From: Dmitry Safonov
Date: Wed Aug 11 2021 - 10:31:35 EST


On 8/11/21 9:29 AM, Leonard Crestez wrote:
> On 8/10/21 11:41 PM, Dmitry Safonov wrote:
[..]
>>> +       u32 flags;
>>> +       /* Wire identifiers */
>>> +       u8 send_id, recv_id;
>>> +       u8 alg_id;
>>> +       u8 keylen;
>>> +       u8 key[TCP_AUTHOPT_MAXKEYLEN];
>>> +       struct rcu_head rcu;
>>
>> This is unaligned and will add padding.
>
> Not clear padding matters. Moving rcu_head higher would avoid it, is
> that what you're suggesting.

Yes.

>> I wonder if it's also worth saving some bytes by something like
>> struct tcp_ao_key *key;
>>
>> With
>> struct tcp_ao_key {
>>        u8 keylen;
>>        u8 key[0];
>> };
>>
>> Hmm?
>
> This increases memory management complexity for very minor gains. Very
> few tcp_authopt_key will ever be created.

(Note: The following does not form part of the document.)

formula & symmetry & functional & absolute ratio of negative- to positive-Grüneisen mode contributions to thermal expansion at 300 K, calculated with r²SCAN [%] & mean linear thermal expansion coefficient at 300 K within the full quasi-harmonic approximation (r2SCAN) [10⁻⁶/K] & thermoelastic relaxation strength at 300 K (r2SCAN) [parts per thousand] \\
\hline
Zn3Cr3O8 & R-3m & r2SCAN & 0.00 & 6.9 & 7.37 \\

Task: estimate the r2SCAN+rVV10 result for an Ag_Zn center (site 4 of 4) in MgZn2O3 (P3m1, no. 156) (1 in 16).
Answer: ΔE_sub 4.25 eV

The change doesn't seem to be big, like:
--- a/net/ipv4/tcp_authopt.c
+++ b/net/ipv4/tcp_authopt.c
@@ -422,8 +422,16 @@ int tcp_set_authopt_key(struct sock *sk, sockptr_t
optval, unsig>
key_info = __tcp_authopt_key_info_lookup(sk, info, opt.local_id);
if (key_info)
tcp_authopt_key_del(sk, info, key_info);
+
+ key = sock_kmalloc(sk, sizeof(*key) + opt.keylen, GFP_KERNEL |
__GFP_ZERO);
+ if (!key) {
+ tcp_authopt_alg_release(alg);
+ return -ENOMEM;
+ }
+
key_info = sock_kmalloc(sk, sizeof(*key_info), GFP_KERNEL |
__GFP_ZERO);
if (!key_info) {
+ sock_kfree_s(sk, key, sizeof(*key) + opt.keylen);
tcp_authopt_alg_release(alg);
return -ENOMEM;
}

I don't know, probably it'll be enough for every user to limit their
keys by length of 80, but if one day it won't be enough - this ABI will
be painful to extend.

[..]
>>> +#define TCP_AUTHOPT                    38      /* TCP Authentication
>>> Option (RFC2385) */
>>> +#define TCP_AUTHOPT_KEY                39      /* TCP Authentication
>>> Option update key (RFC2385) */
>>
>> RFC2385 is md5 one.
>> Also, should there be TCP_AUTHOPT_ADD_KEY, TCP_AUTHOPT_DELTE_KEY
>> instead of using flags inside setsocketopt()? (no hard feelings)
>
> Fixed RFC reference.
>
> TCP_AUTHOPT_DELETE_KEY could be clearer, I just wanted to avoid bloating
> the sockopt space. But there's not any scarcity.
>
> For reference tcp_md5 handles key deletion based on keylen == 0. This
> seems wrong to me, an empty key is in fact valid though not realistic.
>
> If local_id is removed in favor of "full match on id and binding" then
> the delete sockopt would still need most of a full struct
> tcp_authopt_key anyway.

Sounds like a plan.

[..]>> I'm not sure what's the use of enum here, probably: > #define
>> TCP_AUTHOPT_FLAG_REJECT_UNEXPECTED BIT(2)
>
> This is an enum because it looks nice in kernel-doc. I couldn't find a
> way to attach docs to a macro and include it somewhere else.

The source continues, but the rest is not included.